That a minor provincial synod had issued a text like this is remarkable in itself; it’s important (and rather overlooked) evidence for the practical impact of clerical immunity in fifth-century Gaul. But how did this letter become transformed into a decree issued by Pope Leo the Great – at what point between c. 450 and c. 860 was the text “papalized”? And was this the result of genuine confusion between Leos, or a more deliberate attempt to put a crystal-clear statement about clerical immunity into a prestigious papal mouth? Given that the three manuscripts of the text I have mentioned are the only ones I know of, it’s not easy to say. One might conclude that innocent Hincmar knew the text only in the papalized version present in his own manuscripts.
And yet…. As it happens, in 1991 Jinty Nelson identified another occasion on which Hincmar drew on the text – one not mentioned by Letha Böhringer***. This comes in a letter the archbishop helped to write in the name of King Charles the Bald to Pope Hadrian II in 871, edited in Patrologia Latina. And this time there’s a surprising change in how the text is referred to. Here’s the relevant passage: “And as Leo and the synod of Bourges (Byturicensis synodus) wrote, kings and emperors, whom divine power ordered to be in charge of the earth, have permitted to bishops the right of dealing with their own affairs according to divine constitutions…”.
Misattributing a papal decree in a letter to Pope Hadrian would have been risky, because previous popes, like Nicholas, had learned to check up on Hincmar’s citations. In any case, although a papal association for the text had been useful for Hincmar previously, it was much less so here, because the thrust of this letter was all about kings not needing to depend on papal authority. Happily, on this occasion Hincmar somehow knew the Leo text was connected to Bourges, not Rome, after all. How convenient for the wily prelate!
*** UPDATE & CORRECTION June 2017: The recent 1998 MGH edition of the letters to Pope Hadrian that Hincmar helped write in the name of King Charles actually prints “Leo ac Romana synodus” here and here, and doesn’t refer to Bourges. And it turns out that’s also what the (only) manuscript of these letters, Paris BnF Lat. 1594 (s.ix), says: e.g. on f. 152v.
So where did the Bourges reference come from?
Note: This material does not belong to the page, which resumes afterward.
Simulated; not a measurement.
{"formula": "PtInTe", "space_group": "Pca2_1", "property": "Bader charges", "method": {"name": "r²SCAN, with Bader's analysis of the density", "program": "our DFT code", "known_error": "In our tests on over 100 crystals, our DFT code's and VASP's mean charges of an element differed by 0.01 e in the median, and by about 0.3 e at most, in perchlorates, where our DFT code's match a calculation with all the electrons."}, "notes": ["A Bader charge is not an oxidation state: in a salt it's usually smaller, and in an alloy it also counts how the atoms share the space.", "Our own script averages the atoms' charges, and gives any maximum of the density on a bond between two like atoms of a non-metal or metalloid to those atoms.", "Electrons between the atoms, as in an electride, count as an atom's unless the density has a maximum there.", "The values leave out spin–orbit coupling."], "caution": "The crystal's structure or ground state is in some doubt; see the notes after the results.", "values": {"mean_charges_e": {"Pt": -0.82, "In": 0.76, "Te": 0.06}, "mean_basin_volumes_Å3": {"Pt": 23.9, "In": 20.2, "Te": 26.6}}, "structure": {"cell": {"a": 6.737, "b": 6.259, "c": 6.703}, "sites": [["Pt", "4a", 0.0086, 0.2401, 0], ["In", "4a", 0.1516, 0.6304, 0.1417], ["Te", "4a", 0.1241, 0.1412, 0.3704]], "relaxed_in": "r²SCAN", "starting_structure": "a calculated one from the Alexandria database"}, "ground_state": {"method": "r²SCAN", "program": "our DFT code", "energy_above_hull_meV_per_atom": 110, "magnetic_order": "none"}, "notes_on_the_results": {"notes": ["The remaining notes are on the crystal's structure and ground state.", "The crystal lies 110 meV per atom above another structure of this formula, one built by analogy in space group Pbca."]}, "run_times": {"this_property": ["Our DFT code, r²SCAN single point with Bader charges (12 atoms, 336 k-points): 40 s on 16 vCPUs (Intel Xeon)."]}}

The Patrologia Latina edition, on which Nelson relied, is based on one by Pierre Delalande, published in 1664 in his Conciliorum Galliae. Delalande indeed wrote ‘Bourges synod” (Bituricensis Synodus), *but* he added ‘Romana’ in the margin.
It looks like Delande’s ‘Bourges’ was a hyper-correction based on his personal erudition, not on the manuscript – a hyper-correction that was carried through to Migne’s 19th-century edition’s “ut Leo ac Byturicensis synodus scripsit”, and from there into the secondary literature.
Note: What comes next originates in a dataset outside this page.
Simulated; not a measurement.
{"formula": "Mg8IrBi2", "space_group": "C2/m", "property": "orbital make-up of the electronic states", "method": {"name": "r²SCAN, with Löwdin's projections of the states", "program": "our DFT code", "known_error": "In our tests on 61 crystals, our DFT code and VASP agreed within 0.05 eV on a centre and 1 point on a share nine times in ten, but another choice of orbitals often changes a share by 10 to 60% of itself, and typically moves a centre by 0.1 eV, or by 0.3 for an early metal's d and 0.7 for a metal's p."}, "notes": ["Our DFT code projects the states on free atoms' orbitals, made orthogonal by Löwdin's method, and our own script averages over energy, so counts and shares are approximate.", "A shell's centre is the mean energy of the middle 80% of its filled states, over all its element's atoms, and its marks are the means around their 10% and 90% points. Its count includes its share of the bonds, so a formally empty shell has one too.", "Energies are from the Fermi level, and states are counted down to −12 eV, or −17 for Bi 6s and Bi 6p. A shell may have gaps between its marks, so its centre is a mean and needn't be a level. Weight in a distant band can pull a mark far out, and the centre too.", "Densities of states are of both spins, and are converged to about 5%, except beside narrow peaks and in dips. Those at the Fermi level are averaged over about 0.1 eV, so beside a steep edge they take in its tail.", "These states are calculated without spin–orbit coupling, which would split Bi 6p and Ir 5d."], "caution": "Some of these results are doubtful; see the notes after them.", "values": {"filled_shells": {"Ir 5d": {"electrons_per_atom": 8.9, "centre_eV": -2.4, "lower_mark_eV": -3.3, "upper_mark_eV": -1.6}, "Bi 6s": {"electrons_per_atom": 1.9, "centre_eV": -11.56, "lower_mark_eV": -11.9, "upper_mark_eV": -7.6}, "Bi 6p": {"electrons_per_atom": 4.7, "centre_eV": -3.26, "lower_mark_eV": -5.4, "upper_mark_eV": -1.2}}, "states_at_the_fermi_level_per_eV_per_atom": 0.28, "mean_states_per_eV_per_atom_in_ranges_from_the_fermi_level": {"−1.5 to 0 eV": 0.31, "−0.3 to 0 eV": 0.26, "0 to 0.3 eV": 0.33, "0 to 1.5 eV": 0.39}, "shares_at_the_fermi_level_percent": {"Bi 6p": 21, "Ir 5d": 7, "Bi 6s": 1, "the rest": 71}, "states_at_the_fermi_level_per_eV_per_atom_of_its_element": {"Ir 5d": 0.21, "Bi 6s": 0.019, "Bi 6p": 0.32}}, "structure": {"cell": {"a": 23.973, "b": 4.549, "c": 4.627, "beta": 95.58}, "sites": [["Mg", "4i", 0.0573, 0, 0.535], ["Mg", "4i", 0.144, 0, 0.0952], ["Mg", "4i", 0.2509, 0, 0.7793], ["Mg", "4i", 0.4428, 0, 0.9509], ["Ir", "2a", 0, 0, 0], ["Bi", "4i", 0.3456, 0, 0.4112]], "relaxed_in": "r²SCAN", "starting_structure": "a calculated one from the Alexandria database"}, "ground_state": {"method": "r²SCAN", "program": "our DFT code", "energy_above_hull_meV_per_atom": 89, "magnetic_order": "none"}, "notes_on_the_results": {"notes": ["Within 1.5 eV of the Fermi level the density of states, per eV and atom and averaged over about 0.1 eV, is highest (0.48) at +1.25 eV. Within 1.5 eV of the Fermi level it is lowest (0.24) at −0.30 eV.", "The rest of the states lies in shells that aren't named, such as most elements' outer s, or in no orbital, as between the atoms. At the Fermi level it is so large that the named shells are a poor description. Most metals' empty p shells aren't projected on, so their neighbours' counts and shares take in part of that weight."]}, "run_times": {"this_property": ["Our DFT code, r²SCAN single point with density of states (11 atoms, 8×8×8 k-mesh, 3,150-point k-mesh for the density of states): 79 s on 16 vCPUs (AMD EPYC)."]}}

So, it turns out that Hincmar was consistent in attributing this text to Pope Leo and a Roman synod after all, even when writing to a pope: more proof that Hincmar wasn’t always as devious as some people have thought! (and more evidence I think that he really was the author of Charles’s letter – but that’s a topic for another blog).
TRANSLATION. Note: some changes from the earlier version of the letter are marked in bold.
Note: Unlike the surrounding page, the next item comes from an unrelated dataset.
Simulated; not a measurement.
{"formula": "AgBS2", "space_group": "C2/c", "property": "band gap", "method": {"name": "HSE06, without phonons or spin–orbit coupling, but for the values that name the coupling", "program": "dft", "known_error": "In our tests on 80 compounds of Cu or Ag, HSE06 missed the measured gap by 0.35 eV on average, and was usually too narrow."}, "notes": ["HSE06's band edges were sought on its k-mesh, at points where the ground state's bands lie at or near their edges, and where its own levels pointed to a narrower gap. So a place that symmetry doesn't fix is usually taken from those bands, and is only rough.", "Coordinates of k are in the reciprocal axes of the conventional cell."], "caution": "The crystal's structure or ground state is in some doubt; see the notes after the results.", "structure": {"cell": {"a": 7.74, "b": 8.542, "c": 5.174, "beta": 120.53}, "sites": [["Ag", "4e", 0, 0.086, 0.25], ["B", "4e", 0, 0.4944, 0.25], ["S", "8f", 0.1495, 0.3806, 0.6196]], "relaxed_in": "r²SCAN+rVV10", "starting_structure": "a calculated one from the Alexandria database"}, "values": {"band_gap_eV": 2.4, "gap_type": "indirect", "valence_top_at": "near k = (0.42, 0, 0.15)", "conduction_bottom_at": "near k = (0.6, 0, −0.67)", "least_direct_gap_eV": 2.77, "least_direct_gap_at": "near k = (0.51, 0, 0.28)", "band_gap_with_spin_orbit_eV": 2.39}, "ground_state": {"method": "r²SCAN+rVV10", "program": "dft", "energy_above_hull_meV_per_atom": 58, "band_gap_eV": 1.66, "magnetic_order": "none"}, "notes_on_the_results": {"notes": ["The gap with spin–orbit coupling is HSE06's, less the 0.01 eV that the coupling takes from the gap in r²SCAN on this structure.", "The remaining notes are on the crystal's structure and ground state.", "The crystal's relaxation moved far from the starting structure.", "The crystal's strongest bonds, judged by their lengths, formed layers before its relaxation, and now form a three-dimensional network.", "The crystal lies 58 meV per atom above another structure of this formula, one from our own calculations in space group Ima2."]}, "run_times": {"this_property": ["HSE06 single point with band energies (8 atoms, 75 k-points, bands at 6 k-points): 17 s on 16 vCPUs (AMD EPYC).", "r²SCAN single point, 2 runs (8 atoms): 6 s (75 k-points) and 9 s (252 k-points) on 4 vCPUs (AMD EPYC).", "r²SCAN single point with band energies, 3 runs (8 atoms, 75 k-points): from 6 s (bands at 10 k-points) to 13 s (bands at 127 k-points) on 4 vCPUs (AMD EPYC), summing to 27 s.", "r²SCAN+SOC single point with band energies (8 atoms, 75 k-points, with a search for the band edges over many further k-points): 7 s on 16 vCPUs (AMD EPYC).", "Together these used 9.2 vCPU-minutes.", "Of these, the runs added for a study of the band edges with spin–orbit coupling (methods run: r²SCAN, r²SCAN+SOC) used 4.7 vCPU-minutes.", "A calculation may also rest on runs that weren't added for it."]}}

Leo, Victor and Eustochius and the Roman synod sent what follows with their signatures to the bishops Sarmatio, Chariato, Desiderius, and to the priests of all the churches established within the Third Province.
The worldly authorities wished to hold the sacerdotal order in such reverence – even those whom divine power had ordered to be in charge of the earth under the imperial name – that they permitted the right of deciding cases (ius distringendorum) to be conferred to the holy bishops, according to the divine [imperial?] commands (divalia constituta). What was confirmed in the edicts of the ancient law and many times in the general laws, we find in the present time to be trampled upon by many people. For passing over the sacerdotal judgement, they pass to the examination of secular people (examen saecularium).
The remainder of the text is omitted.